▶ **TASK REQUIREMENTS**
Return every line from the records below that has the word "phase".

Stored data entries
^^^^^^^^

DFT results

crystal & theory & As-C bond distance to the departing ligand in the reactant complex [Å] & Σ(Wiberg-Mayer bond orders) to the leaving ligand & relaxed stretching force constant of the bond being broken [N/m] & total Bader charge of the departing ligand in the reactant complex [e] & De to unrelaxed fragments [kJ/mol] \\
\hline
gas-phase reaction As(nPr)Cl2 → AsCl2 + nPr & PBE0-D3(BJ) & 1.960 & 0.96 & 229 & -0.19 & 292 \\
gas-phase reaction AsMe → As + Me & PBE0-D3(BJ) & 1.961 & 1.04 & 240 & -0.27 & 280 \\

DFT results

ωB97M-V//r2SCAN+rVV10 with a CCSD(T) cluster correction predicts that the etch step (*Si)SiCl3 + HCl(g) → *SiH + SiCl4(g) (HCl breaking the last Si-Si back bond; once the site has reacted with 2 HCl) on Si(111) covered by 1 ML H (one per top Si atom) (1.15 nm² surface cell) (remark: r2SCAN+rVV10 missed its lab check on barriers; a higher saddle may lie on the way; other bonds change too) has an E(TS) − E(adsorbed state) of 1.99 eV, an energy of the TS referenced to the separated reactants of 1.81 eV, a reverse barrier from the adsorbed products of 2.59 eV and a max_(i<j) (Ej − Ei) along the reaction path, including desorption of 1.99 eV.
r²SCAN predicts that the 11 O atoms (those within 4 Å of the defect) at an O vacancy (charge +2; the missing O was bonded to 3 In; nearest metals In at 2.3 Å, In at 2.5 Å, In at 3.0 Å, In at 3.2 Å and In at 3.3 Å) in amorphous In-Ga-Zn oxide (In:Ga:Zn = 5:1:6) (remark: not checked against measurements; a learned potential made the glass; includes a lasting rearrangement of the glass; without the cell's charged background, about 0.2 eV higher per unit of positive charge) has a mean initial-state chemical shift in O 1s binding energy with respect to the same sites in the defect-free host of 0.17 eV.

Computed values

orthorhombic GaCuYSi [Cmcm]
functional: DFT (r2SCAN)
resistivity–MFP product: 19.2 10⁻¹⁶ Ω m²
(ρλ)_min (best transport axis): 16.1 10⁻¹⁶ Ω m²
worst-axis ρλ product: 26.1 10⁻¹⁶ Ω m²
degree of current spin polarization (negative when minority-spin dominated): 0.00 %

Simulation summary

formula	space group	theory	reflectance (450 nm) [%]	reflectance (550 nm) [%]	reflectance (633 nm) [%]	reflectance (650 nm) [%]
SrPd4In2Ga	R-3m	r2SCAN meta-GGA	39	57	69	70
DFT results

Calculations on Ar (100)/SrO (100) with r2SCAN+rVV10 yield a work of separation per unit area of 0.150 J/m2, a shortest interatomic distance across the interface of 3.45 Å and a potential step due to the interface dipole of -0.373 eV.

Calculations on PtTe (0001)/Co2FeAl (111) with r2SCAN+rVV10 yield a work of separation per unit area of 2.54 J/m2, a shortest interatomic distance across the interface of 2.53 Å and a CPD of 0.759 eV.

With r2SCAN+rVV10, we obtain for Nb2AlC (0001)/TiN (100) a work of separation per unit area of 2.98 J/m2, a shortest interatomic distance across the interface of 2.21 Å and a CPD of 2.09 eV.

Calculations on Pt (100)/PtSb (10-10) with r2SCAN+rVV10 yield a work of separation per unit area of 2.94 J/m2, a shortest interatomic distance across the interface of 2.54 Å and a CPD of 1.21 eV.

With r2SCAN+rVV10, we obtain for I41/amd Sn(100) on C2/m NbSb2(20-1) a work of separation per unit area of 1.25 J/m2, a shortest interatomic distance across the interface of 2.93 Å and a CPD of -0.876 eV.

Calculations on PbSe (110)/ZrSiO4 (100) with r2SCAN+rVV10 yield a work of separation per unit area of 0.898 J/m2, a shortest interatomic distance across the interface of 2.34 Å and a potential step due to the interface dipole of -0.557 eV.

Calculations on TiAl3 (112)/Ta2O5 (100) with r2SCAN+rVV10 (remark: this method failed a lab check: work of separation) yield a work of separation per unit area of 1.63 J/m2.

With r2SCAN+rVV10, we obtain for MgAs4 (101)/Ge (100), coincidence cell 2 a work of separation per unit area of 0.949 J/m2, a shortest interatomic distance across the interface of 2.48 Å and a potential step due to the interface dipole of -0.255 eV.

With r2SCAN+rVV10, we obtain for NdGa2 (0001)/Rb2Se (111) (remark: this method failed a lab check: work of separation) a work of separation per unit area of 0.466 J/m2.

Calculations on Pm-3m NiAl(110) on Cmc21 Si2N2O(110) with r2SCAN+rVV10 (remark: this method failed a lab check: work of separation) yield a work of separation per unit area of 1.71 J/m2.

With r2SCAN+rVV10, we obtain for Ti5Te4 (100)/Cu (100), coincidence cell 3 a work of separation per unit area of 1.00 J/m2, a shortest interatomic distance across the interface of 2.47 Å and a CPD of -0.840 eV.

With r2SCAN+rVV10, we obtain for ThTe (110)/Cu (111), coincidence cell 2 a work of separation per unit area of 2.25 J/m2, a shortest interatomic distance across the interface of 2.69 Å and a CPD of -2.31 eV.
First-principles data

Within PBEsol + Boltzmann transport with a constant mean free path, hexagonal La5Pb3As (space group P6_3/mcm) (r2SCAN structure) (remark: the same calculation in r2SCAN missed its lab check; its Fermi surface is small, so slight doping could change this greatly; the mean Hall coefficient's sign depends on the scattering that is assumed) is found to have a Hall carrier concentration nH at 295 K (from the magnitude of the mean RH) of 0.0805 ×10²² cm⁻³ and a carrier Hall mobility normalised to a mean free path of 1 nm at 295 K of 4.38 cm2/V·s.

According to HSE06, stannite Cu₂CdSiTe₄ in I4̄2m has an average volume per atom of 28.3 Å³/atom.
According to HSE06, silicon disulfide in P3₂21 (under an applied pressure of 3 GPa) has an average volume per atom of 20.2 Å³/atom. When SiS2 (I-42d) at ambient pressure is measured, the volume is 21.34 Å³/atom (diffraction).
According to r2SCAN, Si₇C in Pmm2 (-2.4% uniaxial strain parallel to [010]) has an average volume per atom of 17.0 Å³/atom.
According to rMS-RPBEl, CdIn₂SiO₆ in R3 has an average volume per atom of 11.9 Å³/atom.
According to LDA, Ba₃ZnN₂O in P4/mmm has an average volume per atom of 20.9 Å³/atom.
According to rVV10, Li₂Bi₂O₂SSe in P4mm has an average volume per atom of 17.7 Å³/atom.
According to HSE06, CuZnAs in P63mc (+2.4% biaxial strain in the (11-20) plane) has an average volume per atom of 18.7 Å³/atom.
At the r2SCAN-L level, LaRuRhP₂ in I4̄m2 shows an average volume per atom of 18.0 Å³/atom.
At the PBEsol level, Ga₇As₃Sb₄ in R3m shows an average volume per atom of 26.0 Å³/atom.
At the PET-MAD-S 1.6 (machine-learned potential) level, AlB2 in P6/mmm shows an average volume per atom of 8.4 Å³/atom.
According to PBEsol, Cd₂SnSiAs₄ in I4̄ has an average volume per atom of 25.8 Å³/atom.
According to rVV10, N in P-1 has an average volume per atom of 19.2 Å³/atom.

First-principles data

| formula | symmetry | theory | volume per atom [Å3/atom] | measured |
|---|---|---|---|---|
| K₂O | Pnma | r²SCAN+rVV10 | 19.2 | K2O (Fm-3m): volume = 22.22 Å³/atom (diffraction) |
At the DFT-r2SCAN level, C2N2SSc8Se3 [C2/m] (-1.5% (001) biaxial strain) shows a V/N of 15.3 Å³/atom. According to MACE-MPA-0 (machine-learned potential), IrRuSi3V [Pmm2] has a V/N of 15.9 Å³/atom.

^^^^^^^^

▶ **RESPONSE AREA**
gas-phase reaction As(nPr)Cl2 → AsCl2 + nPr & PBE0-D3(BJ) & 1.960 & 0.96 & 229 & -0.19 & 292 \\
gas-phase reaction AsMe → As + Me & PBE0-D3(BJ) & 1.961 & 1.04 & 240 & -0.27 & 280 \\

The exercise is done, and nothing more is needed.